Acting as the bastard child of Oliver Stone’s Wall Street (1987) and John Carpenter’s They Live (1988), American Psycho would have doubtlessly failed if not for its woman’s touch.  Admittedly done as damage control insulate the movie from the accusations of misogyny that plagued the novel’s release, Mary Harron was doubtless the ideal choice to take the reins on the adaptation.  Redirecting the narrative ire against Bateman himself, and playing up his own treatment and hatred of women to farcical levels of exaggeration, the resulting film was a deft takedown of the kinds of misogyny that the book (knowingly or not) perpetrated in the popular consciousness.  Like Paul Verhoeven’s Starship Troopers (1997), Harron transformed the movie into a brutal takedown of the original novel’s own fanbase, and openly condemned even those who liked the film at face value.

Review: Mary Harron’s ‘American Psycho’ (2000)

It’s an impossible trick to pull off, but pull it off Harron did: an adaptation, through delicate use of tone, framing and point-of-view, offering a meta-critique of its own place within the larger popular culture and deftly deflating the original work.  And, even more impressively, it does so while also pulling double duty as both a straight-forward slasher and an introspective psychological horror.  In fact, there’s actually something of Perfect Blue (1997) or High Tension (2003) about this film, which hinges on a twist so deranged and upending that there’s no reason why it should ever work at all, let alone as perfectly as it does in the context of Harron’s film.
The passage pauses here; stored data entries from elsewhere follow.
Values estimated by a neural network for materials that may not exist (not calculations).

Formula, Symmetry, Case, Functional, Remark, Result
ThWO₄(PoO₃), P2₁/c, -, ML-DFT-r2SCAN, -, effective mass of holes 3.9 m_0
YTi₄N₃, P6₃/mmc, -, ML-DFT-r2SCAN, -, room-temperature resistivity 50 μΩ-cm
silver copper sulfide, Pnma, "yttrium replacing copper, under the most favorable growth conditions for the defect", ML-r²SCAN with HSE06 band edges, further charges may be stable, defect formation energy with EF halfway between the VBM and CBM 3.04 eV
Hf4IrAs, P4/mcc, -, ML-DFT-r2SCAN, -, formation energy -0.76 eV per atom
Cd₄InGa₃Ag₄Te₁₂, P3̄, -, "ML-r²SCAN, without spin-orbit coupling, over all directions", -, me* 0.103 m_0
In3Al5O12, Ia-3d, -, "ML-r²SCAN, quasi-harmonic to first order", -, mean linear thermal expansion coefficient at 300 K from r2SCAN 7.5 ppm/K
amorphous Sn54Hf18Te28, -, -, ML-r²SCAN+rVV10, a learned potential made the glass, formation energy -0.13 eV per atom
Ta₂Co contact on ZnS(110), -, -, ML-DFT-r2SCAN, -, specific interfacial energy 0.83 J m⁻²
amorphous Sr0.8Dy0.2O1.1 on GaN, -, -, ML-r²SCAN with hybrid band edges, a learned potential made the glass; this method failed a lab check; 4f levels left out, electron tunneling barrier 1.12 eV
Ba₀.₅Pb₀.₅Hf₀.₂₅Sn₀.₇₅O₃/CaZrO₃ heterojunction on KNbO₃(001), -, -, an ML model of a dielectric-dependent hybrid + spin-orbit coupling, this method failed a lab check, valence-band edge of Ba₀.₅Pb₀.₅Hf₀.₂₅Sn₀.₇₅O₃ above that of CaZrO₃ 0.56 eV
Li₆Ca₂PbO₆, C2/c, -, ML-DFT-r2SCAN, -, effective mass of holes 2.55 m_0
MgAlGaSbAs, P2₁/c, -, ML-DFT-HSE06, -, predicted band gap 0.82 eV
TiFe₅Co₆C₆, P4₂/mmc, -, ML-DFT-r2SCAN, -, formation energy 0.12 eV per atom
GaSb/ZnₓCd₁₋ₓS (x = 0.625) heterojunction on InP(001), -, -, ML-HSE06 + spin-orbit coupling, this method failed a lab check, conduction-band edge of Zn₀.₆₂₅Cd₀.₃₇₅S above that of GaSb -0.48 eV
NbV₂Fe₃Rh₇O₂₆, R3m, -, ML-DFT-HSE06, -, predicted band gap 0.06 eV
Cu3AgP8Ru4O32, Amm2, -, ML-DFT-r2SCAN, -, predicted band gap 0.06 eV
Estimates, from a fitted model

For each compound: ML-estimated formation energy [eV/atom]; ML-estimated average volume per atom [Å³]
CuTh(PO4)2, -2.73 12.65
Pu1 S6 Si2, -1.19 23.1
Br1 Np1 O5, -1.62 16.70
Ca1 O4 U1 [Pbcm], -3.43 13.67
PaF₅ (protactinium pentafluoride), -3.88 15.37
Sb3 Sr1 Te10 Tl3 U1, -0.49 33.9
PaS4, -1.29 22.9
Ge1 Pr1 Sc1 Si3 U1, -0.70 20.3
Y₂.₉₉Th₀.₀₁Fe₅O₁₂, -2.59 11.85
Ir1 O5 U1, -2.25 13.57
F12 Hf2 Th1, -4.11 14.01
U3 Y5, 0.02 29.2
LaPo (lanthanum polonide), -1.55 35.0
AmBr₃ (americium tribromide), -2.00 29.6
Cl1 O8 Rb1 Th2, -2.52 15.82
S4 Te1 U1, -0.89 24.8
ThTe2, -1.40 30.8
U₀.₂₅Mo₀.₇₅O₃, -2.28 15.69
Cd2 Th1, -0.23 25.4
O6 Te1 U1, -2.21 14.81
Ho₂.₉₂Th₀.₀₈Fe₅O₁₂, -2.60 11.85
Cs2 F6 Na1 Pu1, -3.49 19.16
Al3 B2 N8 U2, -1.44 11.15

// Ti2NO: ML-estimated Young's modulus E is 392 gigapascals
// C0.09N0.91Ti: ML-estimated Young's modulus E is 467 gigapascals
// CdCuGe: ML-estimated Young's modulus E is 93 gigapascals
// Nb3.4Ga0.6: ML-estimated Young's modulus E is 187 gigapascals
# Learned estimates of DFT results for real and hypothetical materials (not simulated directly)

With ML-r²SCAN+rVV10, we obtain for trirutile Bi2MgO6 (110) covered by cubic DyH2 (111) (remark: this method failed a lab check) a work of separation (WoS) of 5.55 J/m^2.
Calculations on 1L WS2/Nb2CS2 with ML-r²SCAN+rVV10 yield an unrelaxed work of adhesion of 0.33 J/m^2.
With ML-r²SCAN and r²SCAN+rVV10, we obtain for Po2O3F2 (space group P-1) a static dielectric constant of 29.4.
With an ML model of the study of adsorption in HSE06 (starting from r²SCAN's structures), we obtain for the EuRh2P2(103) surface (space group I4/mmm) an energy of sulfur adsorption with the Heyd–Scuseria–Ernzerhof (HSE06) functional of -1.33 eV.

# A fitted model's guesses for real and hypothetical materials (not simulated directly)

Formula & Space group & System & Method & Remark & Result \\
\hline
YbAlSe$_3$ & Pnma & - & ML-r²SCAN+U & - & real dielectric function ε$_1$(633 nm) 4.9 \\
Ba2Pd6GaB & R-3m & - & ML-r2SCAN meta-GGA & - & largest principal plasma frequency 3.23 eV \\
CsAsS2 & P21/c & - & ML-r2SCAN meta-GGA & - & estimated E$_g$^dir 2.17 eV \\
K$_2$Li$_{14}$Pb$_3$O$_{14}$ & Immm & - & ML-r2SCAN meta-GGA & - & electron effective mass along the c axis 0.62 m_0 \\
Sm10H17N3O4 & P21 & - & ML-r²SCAN+rVV10 shifted to the HSE06 gap & 4f levels left out & estimated absorption edge offset above E$_g$ 0.218 eV \\
CuZn$_5$ & Cmmm & - & ML-r2SCAN meta-GGA & - & lowest bulk plasmon energy 12.7 eV \\
Rh$_2$NiPd & C2/m & - & ML-r2SCAN meta-GGA & - & resistivity × MFP, worst axis 8.0 ×10⁻¹⁶ Ω m² \\
Ag$_2$CdGeTe$_2$Se$_2$ & Fmm2 & - & ML-HSE06 hybrid DFT & - & estimated direct band gap with SOC 0.35 eV \\
Sr2CuScAs2 & P-6m2, no. 187 & - & ML-r2SCAN meta-GGA & - & stiffness coefficient c$_{11}$ 120 GPa \\
Rb2CdZn3F12 & P21/m & - & ML-r2SCAN meta-GGA & - & Fermi-level DOS including spin-orbit effects 0.262 per eV per atom \\
YAl$_4$P$_2$ & Cmmm & - & ML-r2SCAN meta-GGA & - & bandwidth of hyperbolic dispersion 0.000 eV \\
K10AsBr3Cl4O4 & C2/m, No. 12 & - & ML-r²SCAN+rVV10 shifted to the HSE06 gap & - & Abbe number 41.0 \\
B$_2$AsP(110) surface & P$\bar{4}$m2 & from the bulk band edges & ML-HSE06 hybrid DFT & - & E$_{vac}$ − E$_{CBM}$ 3.79 eV \\
MgAgScTe$_3$ & P2$_1$/m & - & ML-r²SCAN+rVV10 & - & pressure coefficient of the band gap dE_g/dP -46 meV/GPa \\
RbTi6VSe3S12 & P2/m & - & ML-r²SCAN+rVV10 & - & phonon free energy F$_{ph}$(200 K) 21.3 meV/atom \\
C$_{12}$Rb$_{11}$FO & Cc & - & ML-r²SCAN+rVV10 shifted to the HSE06 gap & - & ideal solar cell efficiency for a 0.5 μm thick absorber with direct absorption only 2.8 % \\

Predictions of a model fitted to DFT for possibly hypothetical materials.

Calculations on Y3Ti2Mn3 (C2) with ML-r2SCAN yield a predicted band gap Eg of 0.00 eV. With ML-r2SCAN, we obtain for a neutral vacant In site in Heusler LaAg2In (In-rich) an energy of formation of 2.22 eV. Calculations on a VPd2/AlGaAs2(001) stack with ML-r2SCAN yield a specific interfacial energy of 0.37 J m⁻². With ML-r²SCAN+rVV10 with HSE06 band edges, we obtain for Ni on Cu's site in Cu2MgGeTe2Se2 (C2) (in the growth that favours it most) (remark: further charges may be stable) an energy of defect formation with the Fermi level at the gap centre of 0.78 eV.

| crystal | symmetry | case | theory | remark | result |
|---|---|---|---|---|---|
| GeO2 (01-11) [P3121] covered by Sb2Te3 (0001) [R-3m], lattice match 2 | - | - | ML-r2SCAN+rVV10 with HSE06 band edges | - | valence band step from GeO2 to Sb2Te3 3.74 eV |
| Ba3FeN2F4 | P63mc, no. 186 | - | ML-DFT (r2SCAN) | - | shear modulus G 27.3 GPa |
| CaRh2Si2 | I4/mmm, no. 139 | - | ML-hybrid DFT (HSE06) | - | predicted energy gap 0.00 eV |
| Pt (110)/single-layer antimonene | - | - | ML-r2SCAN+rVV10 | - | W_ad (unrelaxed) 3.27 J/m2 |
| Dy2HfO5 | Cmcm, no. 63 | - | ML-r2SCAN, quasi-harmonic to first order | - | α_V/3 at 300 K (r2SCAN) 3.7 ×10⁻⁶ K⁻¹ |
| HfNiPd | Amm2 | (119) surface | ML-DFT (r2SCAN) | - | r²SCAN ΔE_ads(F) -2.46 eV |
| BeGaBO4 | R-3, no. 148 | - | ML-DFT (r2SCAN) | - | average lattice thermal conductivity κ_L at 300 K without isotope scattering (Boltzmann transport equation, r2SCAN) 19.7 W m⁻¹ K⁻¹ |
| InPd2Zn | Fm-3m | (111) surface | ML-DFT (r2SCAN) | - | work function φ 4.38 eV |
| HfSi2 (101) with a Re (0001) overlayer | - | - | ML-r2SCAN+rVV10 | this method failed a lab check | interface separation energy 4.05 J/m2 |
| ThGa3 | P63/mmc, no. 194 | - | ML-DFT (r2SCAN) | - | predicted energy gap 0.00 eV |
| Mn2Pd4GeSb | R-3m, no. 166 | - | ML-DFT (r2SCAN) | - | bulk modulus 136 GPa |
| F-43m InP(110) on Fm-3m ThN(100), fit 2 | - | - | ML-r2SCAN+rVV10 | this method failed a lab check | work of separation per unit area 1.58 J/m2 |
| HfPt3/α-Ga2O3 (0001) contact | - | - | ML-DFT (r2SCAN) | - | interfacial energy 0.84 J/m2 |
| Cr15Si2B | P42/mmc, no. 131 | - | ML-DFT (r2SCAN) | - | orientation-averaged linear expansion coefficient α(300 K) 9.6 ×10⁻⁶ K⁻¹ |
| Rb2TaSbO6 | P4/mmm | - | ML-DFT (r2SCAN) | - | predicted energy gap 1.14 eV |
| NiFe2O4 (011) [Imma] [spinel (111)] covered by ZnSe (110) [F-43m] | - | - | ML-r2SCAN+rVV10 with HSE06 band edges | - | valence band step from NiFe2O4 to ZnSe 0.73 eV |
| Cs2Ge4O9 | P63/m, no. 176 | - | ML-r2SCAN, quasi-harmonic to first order | - | α_V/3 at 300 K (r2SCAN) 7.2 ×10⁻⁶ K⁻¹ |
| PbGeO3/BaSnO3 on LSAT(001) | - | - | an ML model of a dielectric-dependent hybrid with spin–orbit coupling | this method failed a lab check | valence band step from BaSnO3 to PbGeO3 1.42 eV |
| Hf–Nb–O glass (25.1 at.% Hf, 7.1 at.% Nb and 67.8 at.% O) | - | - | ML-r2SCAN+rVV10 | a learned potential made the glass | ΔE_f -3.53 eV per atom |
| Cu2MoO3 | P4mm, no. 99 | (100) surface plane | ML-DFT (r2SCAN) | - | work function φ 4.66 eV |
| BaLiCaCrSb2 | P-1, no. 2 | - | ML-DFT (r2SCAN) | without LO-TO splitting | top zone-centre optical mode 324 cm⁻¹ |
| LiPaCl5 | C2/c, no. 15 | - | ML-r2SCAN+rVV10 | - | valence-band hole effective mass 48 mₑ |
| NdVO3 | P-1, no. 2 | - | ML-r2SCAN+U | without LO-TO splitting | top zone-centre optical mode 668 cm⁻¹ |
| Li5Ta3Nb6Ag10O30 | P1, no. 1 | - | ML-r2SCAN+rVV10 | - | bulk modulus 123 GPa |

## ClFPb2S (space group #67)
ML-DFT-r2SCAN results
remark: without LO-TO splitting
top optical phonon: 299 cm⁻¹

## lithium tetrafluoroantimonate (space group #198)
ML-PBEsol+U results
remark: without LO-TO splitting
top optical phonon: 584 cm⁻¹

## Sr2SiO4 (space group Pnma)
ML-PBE0 results
remark: without LO-TO splitting
top optical phonon: 961 cm⁻¹

## MgS4Zn3 (space group #215)
ML-DFT-r2SCAN results
remark: without LO-TO splitting
top optical phonon: 362 cm⁻¹

## O16Si3Ta4 (space group #217)
ML-r2SCANh results
remark: without LO-TO splitting
top optical phonon: 1123 cm⁻¹

## ClInO3Sr (space group #62)
ML-r2SCAN+rVV10 results
remark: without LO-TO splitting
top optical phonon: 863 cm⁻¹

## lead magnesium tungstate (space group #205)
ML-DFT-r2SCAN results
remark: without LO-TO splitting
top optical phonon: 854 cm⁻¹

## Ga9In3N16Sc4 (space group #10)
ML-r2SCANh results
remark: without LO-TO splitting
top optical phonon: 769 cm⁻¹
compound & space group & method & elastic constant (C66) [GPa] \\
\hline
Sr2Y2O5 & P4/mmm & ML-r²SCAN & 71.7 \\
Rh$_{3}$Cu$_{9}$Ti$_{20}$ & Cmce & ML-r²SCAN & 62.3 \\
BiSnPdBa & Cmcm & ML-r²SCAN+rVV10 & 24.0 \\
Zn$_{4}$IrC$_{3}$ & P$\bar{1}$ & ML-r²SCAN & 48.0 \\
Sn$_{6}$InY & P4/mmm & ML-r²SCAN & 17.8 \\
ZrTi$_{3}$C$_{4}$ & I4/mmm & ML-r²SCAN & 185.4 \\
LiNi$_{2}$CoN & P4/mmm & ML-r²SCAN & 57.7 \\
Sn$_{6}$PdNb & P4/mmm & ML-r²SCAN & 39.6 \\
GeNi$_{4}$Cu$_{4}$ & Cmcm & ML-r²SCAN & 62.2 \\
C4H13NO6P2Mg & P-1 & ML-r²SCAN+rVV10 & 13.3 \\
Nb2PdS7 & C2/m & ML-r²SCAN+rVV10 & 14.8 \\
CaLa2ZrAs4 & P2/m & ML-r²SCAN+rVV10 & 47.2 \\
SnVTa$_{2}$ & Ama2 & ML-r²SCAN & 39.2 \\
Ca$_{2}$GeS$_{4}$ & P2$_{1}$/m & ML-r²SCAN & 17.7 \\
La$_{5}$Ge$_{4}$Au & P4/mmm & ML-r²SCAN & 36.3 \\
La2Rh4Ge3As & P4mm & ML-r²SCAN & 71.7 \\
Hf2OsAu & P4mm & ML-r²SCAN & 80.1 \\
In$_{2}$Sc$_{2}$Te$_{5}$Se & P1 & ML-r²SCAN & 17.5 \\
Mn$_{7}$Cu$_{8}$BIr$_{7}$S$_{30}$ & Imma & ML-r²SCAN & 40.1 \\
SrCr2(Sb2O7)2 & P1 & ML-r²SCAN+U & 75.6 \\
Pd$_{2}$GdSi$_{2}$ & P4/nmm & ML-r²SCAN & 34.2 \\
RaCoSe & Pbca & ML-r²SCAN & 22.7 \\
SnAlInO$_{4}$ & P2$_{1}$/c & ML-r²SCAN+rVV10 & 47.4 \\
Pt$_{5}$MnSc$_{6}$ & Immm & ML-r²SCAN & 52.5 \\
Al4SnTe7 & Pmn21 & ML-r²SCAN & 11.8 \\
Sr$_{4}$Ge$_{3}$Ga & Pmm2 & ML-r²SCAN & 38.7 \\
AuSe$_{2}$ & P2$_{1}$/m & ML-r²SCAN & 16.1 \\
Pd$_{8}$SiP$_{2}$ & C2/m & ML-r²SCAN & 54.8 \\
HfAuAg$_{2}$ & I$\bar{4}$m2 & ML-r²SCAN & 63.7 \\
VIr$_{2}$HfLa & I$\bar{4}$m2 & ML-r²SCAN & 52.0 \\
PtMoO$_{4}$ & Cmcm & ML-r²SCAN+U & 18.9 \\
MnGeNbO & Pmc2$_{1}$ & ML-r²SCAN & 63.1 \\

By any definition, though, American Psycho is certainly a lot of movie: full of innumerable contradictions and incongruities.  It is a brutal condemnation of misogyny while also rampantly possessed of its protagonist’s deranged outlook.  It is a savage take-down of the very people who show up in droves, year after year, to watch it again and again.  It is a skewering sendup of the very horror subgenres it fits perfectly into, in effect both mocking and paying homage to these same traditions of horror.  By no account should this movie have worked in any form, and yet it stands testament to the power of a director’s guiding vision, even when it runs counter to the very text she seeks to adapt in the first place.